You could use fuzzywuzzy
to find the similarity of the values. Using for example fuzz.ratio(str1, str2)
will return you an indicator how similar the strings are. There are other methods as well. You would have to find out yourself what suits best for your use case.
The example below uses fuzz.ratio(str1, str2)
and considers a ratio of 80 to be equals:
# pip install fuzzywuzzy python-levenshtein
# or: conda install -c conda-forge fuzzywuzzy python-levenshtein
import io
import pandas as pd
from fuzzywuzzy import fuzz
df1 = pd.read_csv(io.StringIO("""
Product Name, Cost
Car with batteries, 2
Headphones Sony, 3
"""))
df2 = pd.read_csv(io.StringIO("""
Product Name, Cost
Car batteries, 2
Headphones Sony, 3
"""))
COLUMN_NAME = "Product Name"
ACCEPTED_RATIO = 80
def match(right, left):
return fuzz.ratio(right, left) > ACCEPTED_RATIO
rsuffix = "_r"
compared = df1.join(df2, rsuffix=rsuffix)

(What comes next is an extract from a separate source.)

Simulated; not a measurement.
{"formula": "FrLiTe", "space_group": "P4/nmm", "property": "effective masses", "method": {"name": "r²SCAN+rVV10 without spin–orbit coupling or phonons, as the bare bands' conductivity masses, averaged over each edge's carriers at 300 K", "program": "The DFT code and BoltzTraP2 26.3.1", "known_error": "In our tests against HSE06 with spin–orbit coupling, r²SCAN's mean masses were 8% off for the electrons of 12 semiconductors and 13% off for the holes of nine, which were mostly too light."}, "notes": ["A carrier's mass is the harmonic mean over directions.", "The distance to the next band is the least at one k-point, among the states within 0.1 eV of the edge.", "Spin–orbit coupling on its heavy atoms can change the masses markedly.", "Spin–orbit coupling splits a degenerate valence top, and can make the holes' density-of-states mass lighter.", "The remaining notes are on the crystal's structure and ground state.", "Nearly all the compounds of Fr from which the hull is built are copies of like elements' compounds, so a missing competing phase is likelier than usual.", "The gap in r²SCAN+rVV10 is typically 20 to 30% too narrow, by our tests.", "With spin–orbit coupling a gap in r²SCAN+rVV10 is usually too narrow, so it needn't be nearer the real one than the gap without."], "values": {"electron_mass_mₑ": 0.26, "electron_masses_by_direction_mₑ": {"in the ab plane": 0.26, "along c": 0.25}, "electron_density_of_states_mass_mₑ": 0.25, "effective_density_of_conduction_states_at_300_K_per_cm3": 3.1e+18, "conduction_bottom_at": "Γ", "distance_to_the_next_conduction_band_eV": 0.02, "hole_mass_mₑ": 1.1, "hole_masses_by_direction_mₑ": {"in the ab plane": 0.84, "along c": 3.7}, "hole_density_of_states_mass_mₑ": 2.1, "effective_density_of_valence_states_at_300_K_per_cm3": 7.5e+19, "valence_top_at": "Z", "distance_to_the_next_valence_band_eV": 0.0}, "structure": {"origin_choice": 2, "cell": {"a": 5.036, "c": 8.423}, "sites": [["Fr", "2c", 0.25, 0.25, 0.3466], ["Li", "2a", 0.75, 0.25, 0], ["Te", "2c", 0.25, 0.25, 0.8303]], "relaxed_in": "r²SCAN+rVV10", "starting_structure": "a guess, made by putting other elements into another crystal's structure, with its cell estimated from like compounds, by learned potentials and a fit to DFT's volumes"}, "ground_state": {"method": "r²SCAN+rVV10", "program": "dft", "energy_above_hull_meV_per_atom": 0, "magnetic_order": "none"}, "notes_on_the_results": {"notes": ["Two bands meet at the valence top, to within 5 meV."]}, "run_times": {"this_property": ["r²SCAN+rVV10 single point with band energies (6 atoms, 75 k-points, bands at 39 k-points): 35 s on 4 vCPUs (Intel Xeon).", "r²SCAN+rVV10 single point with band energies, 5 runs (6 atoms, 75 k-points): from 15 s (bands at 252 k-points) to 23 s (bands at 320 k-points) on 16 vCPUs (Intel Xeon), summing to 98 s.", "BoltzTraP2, band interpolation and Boltzmann transport (6 atoms, 5 bands, 601 irreducible k-points): 16 s on 4 vCPUs (AMD EPYC).", "Together these used 30 vCPU-minutes."]}}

compared["Matches"] = compared.apply(
lambda x: match(x[COLUMN_NAME], x[f"{COLUMN_NAME}{rsuffix}"]),
axis=1,
)
compared = compared.drop(
[c for c in compared.columns if c.endswith(rsuffix)],
axis=1
)
And the output of print(compared)
would be:
Product Name Cost Matches
0 Car with batteries 2 True
1 Headphones Sony 3 True